- [Goal of the exercise] According to the fiscal cliff text below, what determines how many workers a CEO will hire?

As our lawmakers and the president hurriedly try to strike a deal that avoids triggering the so-called fiscal cliff, they're making the same arguments they've been making for years.

President Barack Obama is taking a hard stance that he wants $1.6 billion in taxes raised on the wealthy and corporations to help improve the nation's financial crisis. Republicans, of course, are against the idea.

The problem is that the GOP's reasoning for avoiding a tax hike on the wealthy is flawed. If the Bush-era tax cuts expire for individuals making more than $200,000 and couples making more than $250,000, there won't be mass layoffs and job creation shouldn't be stifled.

Letting the tax cuts expire for those in higher income brackets is a relative painless way to raise revenue. And we can't avoid the fiscal cliff with spending cuts alone.

So, for the good of the country as a whole, Republicans must agree to extending the cuts to everyone except for the wealthy.

Their argument is that if the rich have to pay more in taxes, they'll be less inclined to hire. That doesn't stand up because consumer demand determines how many workers a CEO will hire, not what his tax return says.

- [Dataset extract]

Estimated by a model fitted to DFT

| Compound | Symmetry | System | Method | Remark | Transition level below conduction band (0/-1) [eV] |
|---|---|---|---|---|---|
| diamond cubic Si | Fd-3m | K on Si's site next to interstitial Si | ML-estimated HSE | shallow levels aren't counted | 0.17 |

...

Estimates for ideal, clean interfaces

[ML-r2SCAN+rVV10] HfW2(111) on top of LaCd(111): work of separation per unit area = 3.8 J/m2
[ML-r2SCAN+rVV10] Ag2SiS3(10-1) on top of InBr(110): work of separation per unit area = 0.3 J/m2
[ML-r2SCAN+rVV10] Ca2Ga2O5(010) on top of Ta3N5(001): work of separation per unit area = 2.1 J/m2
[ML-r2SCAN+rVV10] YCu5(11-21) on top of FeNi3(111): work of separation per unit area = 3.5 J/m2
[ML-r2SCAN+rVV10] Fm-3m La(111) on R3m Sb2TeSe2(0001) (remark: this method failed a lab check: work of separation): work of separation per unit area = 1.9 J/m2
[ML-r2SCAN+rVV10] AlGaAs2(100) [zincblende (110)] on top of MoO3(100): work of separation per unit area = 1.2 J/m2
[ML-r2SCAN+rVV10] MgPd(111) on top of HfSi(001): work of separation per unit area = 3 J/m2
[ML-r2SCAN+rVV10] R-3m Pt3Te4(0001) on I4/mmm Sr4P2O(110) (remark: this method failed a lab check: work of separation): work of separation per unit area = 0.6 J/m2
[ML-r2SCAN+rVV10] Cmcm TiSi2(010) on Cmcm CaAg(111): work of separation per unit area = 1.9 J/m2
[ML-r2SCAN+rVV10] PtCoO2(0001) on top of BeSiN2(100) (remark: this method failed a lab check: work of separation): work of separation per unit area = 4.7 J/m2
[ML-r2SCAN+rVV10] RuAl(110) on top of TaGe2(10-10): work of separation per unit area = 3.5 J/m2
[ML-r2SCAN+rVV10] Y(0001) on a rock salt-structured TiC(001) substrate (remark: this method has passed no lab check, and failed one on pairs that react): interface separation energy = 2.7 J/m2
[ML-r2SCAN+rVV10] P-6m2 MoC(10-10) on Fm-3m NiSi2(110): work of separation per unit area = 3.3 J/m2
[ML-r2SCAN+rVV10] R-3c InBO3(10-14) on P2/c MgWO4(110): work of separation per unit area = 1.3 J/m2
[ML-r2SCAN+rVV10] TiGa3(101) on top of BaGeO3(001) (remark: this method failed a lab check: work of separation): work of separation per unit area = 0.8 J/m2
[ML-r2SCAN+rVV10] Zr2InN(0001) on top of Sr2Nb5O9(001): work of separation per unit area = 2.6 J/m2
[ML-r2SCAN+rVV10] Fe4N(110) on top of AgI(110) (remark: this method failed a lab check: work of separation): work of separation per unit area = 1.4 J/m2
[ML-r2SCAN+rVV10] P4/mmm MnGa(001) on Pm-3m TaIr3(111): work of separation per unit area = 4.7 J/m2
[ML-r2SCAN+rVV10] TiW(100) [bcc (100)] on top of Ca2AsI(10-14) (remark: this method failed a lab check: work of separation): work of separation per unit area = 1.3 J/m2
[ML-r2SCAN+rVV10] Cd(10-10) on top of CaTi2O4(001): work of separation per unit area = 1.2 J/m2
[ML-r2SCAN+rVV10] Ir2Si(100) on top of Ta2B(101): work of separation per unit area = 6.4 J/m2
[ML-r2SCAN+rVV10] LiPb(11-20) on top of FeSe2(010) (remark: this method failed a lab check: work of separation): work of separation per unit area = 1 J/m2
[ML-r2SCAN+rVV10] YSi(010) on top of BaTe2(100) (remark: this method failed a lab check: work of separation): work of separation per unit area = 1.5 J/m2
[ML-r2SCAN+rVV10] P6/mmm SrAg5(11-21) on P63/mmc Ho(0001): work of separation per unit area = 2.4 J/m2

- [Task answer] Consumer demand determines how many workers a CEO will hire.